Biking the BWI Trail
[By Allen Brougham] . . .
A recent addition to the trail network in the Baltimore/Washington area is an 11-mile paved trail that circles the Baltimore-Washington International Airport in Anne Arundel County. Often within sight, and always within sound, of the many planes that serve the facility, the trail passes through wetlands, parks, woods, even a farm, and across several streams. As for trains, a short segment is within sight of the Amtrak mainline near the BWI train station, and the trail crosses the airport extension of the light-rail line.
I've never kept a secret of my fondness for watching planes as they take off and land, and there is plenty of that activity here... It was a perfect fall day as I was joined by Gilbert Elmond on a leisurely biking adventure one Friday in late October. We met at the Thomas A. Dixon, Jr., Aircraft Observation Area along Dorsey Road (Maryland route 176) just south of the airport. It's an ideal starting point, but users are advised that on nice days the parking area often fills quickly. (But it was not filled on this particular day.)
One distinct advantage of the BWI Trail is that one can bike it in either direction and return to the starting point without ever having to reverse direction. This feature is mostly absent on railroad trails and canal towpaths which tend to go in one direction only. On this particular outing, we chose to bike the trail clockwise - first west, then north, then east, and then south and west back to the observation area.

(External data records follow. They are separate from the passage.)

With DFT (r2SCAN), we obtain for Sc4Sb3Se [Pm-3m] (on the lattice of Sc4As3Se) a density of states within about 0.2 eV of the Fermi level of 0.238 states/eV per atom. With DFT (r2SCAN), we obtain for the Ba-Ni compound BaNi [P63/mmc] a density of states within about 0.2 eV of the Fermi level of 0.756 states/eV per atom. With MS0, we obtain for strontium yttrium zinc silicide (SrYZn2Si2) [P-3m1] a density of states within about 0.2 eV of the Fermi level of 0.391 states/eV per atom. With r²SCAN+D3(BJ), we obtain for Hf3S2 [I4/mmm] a density of states within about 0.2 eV of the Fermi level of 0.289 states/eV per atom. With SCAN, we obtain for Sc3GeTe2 [Immm] (on the lattice of Sc3SiTe2) a density of states within about 0.2 eV of the Fermi level of 0.393 states/eV per atom. Calculations on WC-type HfS [P-6m2] (+2.4% biaxial strain in the (11-20) plane) with DFT (LDA) yield a density of states within about 0.2 eV of the Fermi level of 0.054 states/eV per atom. Calculations on zirconium vanadium niobium nitride (ZrV2NbN4) [P4/mmm] with rVV10+SOC (remark: not the ground state) yield a density of states within about 0.2 eV of the Fermi level of 0.729 states/eV per atom, a largest spin moment on one atom of 1.179 μB and a largest orbital moment on one atom, in size of 0.017 μB. With HISS, we obtain for Hf4ZnN2S [P-6m2] a density of states within about 0.2 eV of the Fermi level of 0.258 states/eV per atom. Calculations on epsilon-dititanium nitride (-3% biaxial strain in the (110) plane, other dimensions held) with hybrid DFT (HSE06) yield a density of states within about 0.2 eV of the Fermi level of 0.321 states/eV per atom, an energy relative to the unstrained cell of 42.94 meV/atom and a mean in-plane stress, positive in tension of -20.57 GPa. Calculations on Hf4SnPN2 [P-6m2] with DFT (LDA) yield a density of states within about 0.2 eV of the Fermi level of 0.292 states/eV per atom. Calculations on mercury tin selenide (HgSnSe) [Cmme] (+2% biaxial strain in the (001) plane) with LDA (VWN) yield a density of states within about 0.2 eV of the Fermi level of 0.125 states/eV per atom. With vdW-DF, we obtain for the Ga-Au-Bi compound GaAuBi2 [R3m] a density of states within about 0.2 eV of the Fermi level of 0.630 states/eV per atom, a mean Fermi velocity of 4.933 10⁵ m/s, a shear modulus (Hill average) of 3.95 GPa, a Young's modulus (Hill average) of 11.39 GPa, an elastic constant C11 of 38.70 GPa and an elastic constant C12 of 27.49 GPa. Calculations on strontium platinum phosphide (SrPt3P) [I4mm] (on the lattice of CaPt3P) with optB88-vdW yield a density of states within about 0.2 eV of the Fermi level of 0.618 states/eV per atom. With hybrid DFT (HSE06), we obtain for the Ti-Pd compound TiPd7 [I4/mmm] (-1.2% biaxial strain in the (100) plane) a density of states within about 0.2 eV of the Fermi level of 0.497 states/eV per atom, an energy relative to the unstrained cell of 2.731 meV/atom and a mean in-plane stress, positive in tension of -2.168 GPa. Calculations on cobalt tin oxide (CoSnO2) [P63/mmc] (on the lattice of CrSnO2) with HISS yield a density of states within about 0.2 eV of the Fermi level of 0.084 states/eV per atom. With DFT (PBEsol), we obtain for the Ti-Zn compound TiZn5 [Cmmm] (on the lattice of HfZn5) a density of states within about 0.2 eV of the Fermi level of 0.474 states/eV per atom. Calculations on the Sc-Sn compound Sc2Sn [P63/mmc] (on the lattice of Ti2Sn) with hybrid DFT (HSE06) yield a density of states within about 0.2 eV of the Fermi level of 0.863 states/eV per atom. Calculations on titanium vanadium tantalum carbide (TiVTa2C4) [P2/m] with hybrid DFT (HSE06) yield a density of states within about 0.2 eV of the Fermi level of 0.308 states/eV per atom. Calculations on Mn4GaAl [Cmmm] with vdW-DF-C09 yield a density of states within about 0.2 eV of the Fermi level of 1.002 states/eV per atom. With DFT (LDA), we obtain for B33 NiTi [Cmcm] (-1% biaxial strain in the (001) plane) a density of states within about 0.2 eV of the Fermi level of 0.737 states/eV per atom and a mean Fermi velocity of 2.069 10⁵ m/s. With DFT (r2SCAN), we obtain for the Mg-Lu-Y-Al compound MgLuYAl [F-43m] (on the lattice of MgLaYAl) a density of states within about 0.2 eV of the Fermi level of 0.586 states/eV per atom and a mean Fermi velocity of 4.500 10⁵ m/s. Calculations on B5N3As2 [Imm2] (on the lattice of B5N3P2) with DFT (PBEsol) yield a density of states within about 0.2 eV of the Fermi level of 0.042 states/eV per atom. With HSEsol, we obtain for the Mo-Pt compound MoPt3 [P4/mmm] a density of states within about 0.2 eV of the Fermi level of 0.520 states/eV per atom and a mean Fermi velocity of 7.763 10⁵ m/s. With SCAN, we obtain for zinc silicon diarsenide (ZnSiAs2) [R3m] (+1% biaxial strain in the (11-20) plane) a density of states within about 0.2 eV of the Fermi level of 0.113 states/eV per atom.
Calculated properties

Compound	Case	Method	Remark	Thermochemical threshold energy at 0 K [eV]
the gas-phase dissociative electron attachment e⁻ + Ge(CF3) → Ge⁻ + CF3	-	r2SCAN-D4//ωB97X-D3(BJ)	not checked against measurements	1.02
the gas-phase dissociative ionization e⁻ + RhCp(CO)(PMe3) → Rh(CO)(PMe3) + Cp⁺ + 2 e⁻	-	ωB97M-V//ωB97X-D3(BJ)	not checked against measurements	11.92
gas-phase SH⁺ formation via e⁻ + VCl₃(SH) → VCl₃ + SH⁺ + 2e⁻	-	B2GP-PLYP-D3(BJ)//ωB97X-D3(BJ)	not checked against measurements	12.92
electron-induced loss of a singly charged iodine cation from gas-phase CI₂ leaving neutral CI and 2 free electrons	-	PBE0-D3(BJ)//ωB97X-D3(BJ)	-	12.52
the gas-phase dissociative electron attachment e⁻ + SiF2ClI → SiF2Cl + I⁻	-	ωB97M-V//ωB97X-D3(BJ)	not checked against measurements	0.36
the gas-phase dissociative ionization e⁻ + HfCl4(NCMe) → HfCl3(NCMe) + Cl⁺ + 2 e⁻	NCMe: acetonitrile	ωB97M-V//ωB97X-D3(BJ)	not checked against measurements	17.75
the gas-phase dissociative electron attachment e⁻ + SiH2BrI → SiH2Br⁻ + I	-	PBE0-D3(BJ)//ωB97X-D3(BJ)	not checked against measurements	1.20
gas-phase dissociative electron attachment e⁻ + IrCp(CO)(OH2) → Ir(CO)(OH2)⁻ + Cp	-	r2SCAN-D4//ωB97X-D3(BJ)	not checked against measurements	1.74
the gas-phase ion-pair formation e⁻ + GeN → Ge⁻ + N⁺ + e⁻	parent molecule: germanium mononitride	ωB97M-V//ωB97X-D3(BJ)	not checked against measurements	16.83
gas-phase EI fragmentation GeCl₂I + e⁻ → [GeCl₂]⁺ + I + 2e⁻	-	CCSD(T)//ωB97X-D3(BJ)	not checked against measurements	10.87
gas-phase dissociative ionization e⁻ + PhOMe → Ph + OCH3⁺ (rearranged) + 2 e⁻	parent molecule: anisole	CCSD(T)//ωB97X-D3(BJ)	-	11.47
gas-phase dissociative ionization e⁻ + ZnMe(OiPr) → ZnMe⁺ + OiPr + 2 e⁻	-	r2SCAN-D4//ωB97X-D3(BJ)	not checked against measurements	11.09
electron-impact ion-pair formation from gas-phase SiF₃(NiPr₂) yielding SiF₃⁻ and rearranged NiPr₂⁺	-	PBE0-D3(BJ)//ωB97X-D3(BJ)	not checked against measurements	7.17
gas-phase dissociative ionization e⁻ + Ta(O)H(OiPr)2 → TaH(OiPr)2 + O⁺ + 2 e⁻	-	r2SCAN-D4//ωB97X-D3(BJ)	not checked against measurements; a ground state's spin is unsure	22.22
the gas-phase ion-pair formation e⁻ + HNCO → CO⁺ + NH⁻ + e⁻	parent molecule: isocyanic acid	B2GP-PLYP-D3(BJ)//ωB97X-D3(BJ)	not checked against measurements	17.58
dissociative attachment process e + TiOCl → O⁻ + TiCl in the gas phase	-	PBE0-D3(BJ)//ωB97X-D3(BJ)	not checked against measurements	5.37
the gas-phase ion-pair formation e⁻ + Hf(NH2)4 → Hf(NH2)3⁺ + NH2⁻ + e⁻	-	ωB97M-V//ωB97X-D3(BJ)	not checked against measurements	9.72
gas-phase dissociative electron attachment e⁻ + GaBr3(SMe2) → GaBr2(SMe2) + Br⁻	-	B2GP-PLYP-D3(BJ)//ωB97X-D3(BJ)	not checked against measurements	0.57
the gas-phase ion-pair formation e⁻ + AlCl2(NCO) → AlCl(NCO)⁺ + Cl⁻ + e⁻	-	ωB97M-V//ωB97X-D3(BJ)	not checked against measurements	9.10
Al⁻ formation via the gas-phase ion-pair process Al(PH₃) + e → Al⁻ + PH₃⁺ + e	-	B2GP-PLYP-D3(BJ)//ωB97X-D3(BJ)	not checked against measurements	9.69
the gas-phase ion-pair formation e⁻ + SiF3(acac) → SiF2(acac)⁺ + F⁻ + e⁻	acac: acetylacetonato	PBE0-D3(BJ)//ωB97X-D3(BJ)	not checked against measurements	7.94
gas-phase dissociative ionization e⁻ + HfCl4(PMe3) → HfCl3(PMe3)⁺ + Cl + 2 e⁻	-	r2SCAN-D4//ωB97X-D3(BJ)	not checked against measurements	10.55
gas-phase dissociative electron attachment e⁻ + MgCp(NHMe) → Mg(NHMe)⁻ + Cp	-	PBE0-D3(BJ)//ωB97X-D3(BJ)	not checked against measurements	2.40
the gas-phase dissociative electron attachment e⁻ + BH2(OEt) → BH2 + OEt⁻	-	CCSD(T)//ωB97X-D3(BJ)	not checked against measurements	4.37
gas-phase ion-pair formation e⁻ + Pd(allyl)H → PdH⁻ + allyl⁺ + e⁻	-	r2SCAN-D4//ωB97X-D3(BJ)	not checked against measurements	9.22
gas-phase EI fragmentation CFCl₃ + e⁻ → [CFCl₂]⁺ + Cl + 2e⁻	-	CCSD(T)//ωB97X-D3(BJ)	-	11.39
process e⁻ + AlH(OSiH₃) → AlH + SiH₃O⁻ (dissociative attachment, gas phase)	-	r2SCAN-D4//ωB97X-D3(BJ)	not checked against measurements	1.37
gas-phase dissociative ionization e⁻ + SnH3(NHMe) → SnH2(NHMe) + H⁺ + 2 e⁻	-	r2SCAN-D4//ωB97X-D3(BJ)	not checked against measurements	16.46
the gas-phase dissociative ionization e⁻ + Hf(NMe2)3(OiPr) → Hf(NMe2)3⁺ + OiPr + 2 e⁻	-	ωB97M-V//ωB97X-D3(BJ)	not checked against measurements	10.65
gas-phase dissociative ionization e⁻ + PH2(NMe2) → PH2⁺ + NMe2 + 2 e⁻	-	PBE0-D3(BJ)//ωB97X-D3(BJ)	not checked against measurements	12.66
gas-phase dissociative electron attachment e⁻ + Zr(OMe) → Zr + OCH3⁻	-	ωB97M-V//ωB97X-D3(BJ)	not checked against measurements; an atom's spin-orbit lowering may be too small	3.27
the gas-phase dissociative electron attachment e⁻ + MoPhF5 → MoF5 + Ph⁻	-	ωB97M-V//ωB97X-D3(BJ)	not checked against measurements	0.20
DFT results

Q: What does HSE06-D3(BJ)//r²SCAN+rVV10 give for the reaction [C4H11O2Si]* + Ru(tmm)(CO)3 → [C4H11O2Si]Ru(tmm)(CO)2* + CO (Ru(tmm)(CO)3 = tricarbonyl(trimethylenemethane)ruthenium) at a full inhibitor layer of butyltrihydroxysilane (bound by Si(nBu)(OH)3 + H* → SiC4H11O2* + H2O; 2.8 per nm²) on amorphous SiO2 film surface with an areal OH density of 4.1/nm² (supercell area of 1.45 nm²) (remark: not checked against measurements; an unconfirmed saddle; one patch of a glass that a learned potential made; the slab has a lower form)?
A: The transition-state energy (relative to the separated reactants) is 1.06 eV and the activation barrier (from the adsorbed state) is 1.73 eV.

Task: estimate the optB88-vdW//r²SCAN+rVV10 result for the reaction Hf(NMe2)4 → Hf(NMe2)3* + NMe2* (Hf(NMe2)4 = tetrakis(dimethylamido)hafnium) at a full inhibitor layer of butanal (bound by butanal → C4H7O* + ½ H2; 3.8 per nm²), less one molecule per cell, on bare (0001) face of ruthenium (supercell area of 1.57 nm²) (remark: not checked against measurements; a higher saddle may lie on the way; the inhibitors move aside, over an unknown barrier).
Answer: transition-state energy (relative to the separated reactants) -1.16 eV, activation barrier (from the adsorbed state) -0.28 eV and shift of the transition-state energy by the inhibitor (inhibited less uninhibited surface, each at its best site) 1.40 eV

Task: estimate the rev-vdW-DF2//r²SCAN+rVV10 result for the etch step (*N)ZrF3 + HF(g) → *NH + ZrF4(g) (HF breaking the last Zr-N back bond; once the site has reacted with 2 HF; Zr in place of the reacting Si atom; the site also has a dative bond to *NH2) on β-Si3N4(0001) with NH2 and NH coverages of 6.0 and 6.0 nm⁻² (in-plane cell area of 1.50 nm²) (remark: r2SCAN+rVV10 missed its lab check on barriers).
Answer: transition-state energy (relative to the separated reactants) 0.27 eV, reverse barrier (from the adsorbed products) 1.72 eV and overall barrier (largest rise from any state to a later one, desorption included) 1.62 eV

Q: What does optB88-vdW//r²SCAN+rVV10 give for the reaction Mo(NtBu)2(NMe2)2 → Mo(NtBu)2(NMe2)* + NMe2* (Mo(NtBu)2(NMe2)2 = bis(tert-butylimido)bis(dimethylamido)molybdenum) at a full inhibitor layer of 3-hexyne (bound by hexyne → C6H9* + ½ H2; 3.4 per nm²), less one molecule per cell, on bare W(110) (1.48 nm² cell) (remark: not checked against measurements; a higher saddle may lie on the way; the inhibitors move aside, over an unknown barrier)?
A: The transition-state energy (relative to the separated reactants) is 2.88 eV, the activation barrier (from the adsorbed state) is 4.03 eV and the shift of the transition-state energy by the inhibitor (inhibited less uninhibited surface, each at its best site) is 7.67 eV.

Task: estimate the rev-vdW-DF2//r²SCAN+rVV10 result for the reaction O-H* + HfCpCl3 → O-HfCl3* + CpH (HfCpCl3 = trichloro(cyclopentadienyl)hafnium) at a full inhibitor layer of bis(dimethylamino)dimethylsilane (bound by SiMe2(NMe2)2 + H* → SiC4H12N* + C2H7N; 1.7 per nm²) on amorphous HfO2 with 6.7 OH per nm² (1.19 nm² cell) (remark: not checked against measurements; one patch of a glass that a learned potential made).
Answer: transition-state energy (relative to the separated reactants) 0.93 eV, activation barrier (from the adsorbed state) 1.42 eV, shift of the transition-state energy by the inhibitor (inhibited less uninhibited surface, each at its best site) 1.84 eV, reaction energy (from the separated reactants to the adsorbed products) -0.58 eV and reaction energy (from the separated reactants to the separated products) -0.09 eV

Task: estimate the rev-vdW-DF2//r²SCAN+rVV10 result for the reaction MoOF4 → MoOF3* + F* at a full inhibitor layer of aniline (bound by aniline + OH* → C6H6N* + H2O; 4.5 per nm²) on amorphous Al2O3 film surface with an areal OH density of 7.2/nm² (supercell area of 1.11 nm²) (remark: not checked against measurements; from a constrained structure, not a true saddle; one patch of a glass that a learned potential made; the slab has a lower form; the top may be a constrained point on the way into the layer).
Answer: transition-state energy (relative to the separated reactants) 0.89 eV and shift of the transition-state energy by the inhibitor (inhibited less uninhibited surface, each at its best site) 1.33 eV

Giving due justice to trains, we did make a short side trip along the way - about half a mile - to the BWI rail station, where we perched ourselves upon one of the platform benches to watch the passing activity. It was a great day for doing that, too!
The BWI Trail takes advantage of buffer land surrounding the airport, a rather neat idea because much of it has remained undeveloped. (Who would want to live that close to an airport, anyway?) There are a couple of spurs from the trail: one to the Maryland Department of Transportation headquarters, and one to the nearby Baltimore & Annapolis Rail Trail. Indeed, one could spend an entire day exploring this connected network without covering it all. For the most part, Gilbert and I stuck with the circular trail... Our journey took us about three hours.
According to the official Maryland Bicycle Map (which claims the trail's length is 14 miles, not 11), the BWI Trail was the first in the country to be approved for funding under the 1991 Intermodal Surface Transportation Efficiency Act (ISTEA). There are eventual plans to link the trail with the nearby Patapsco State Park.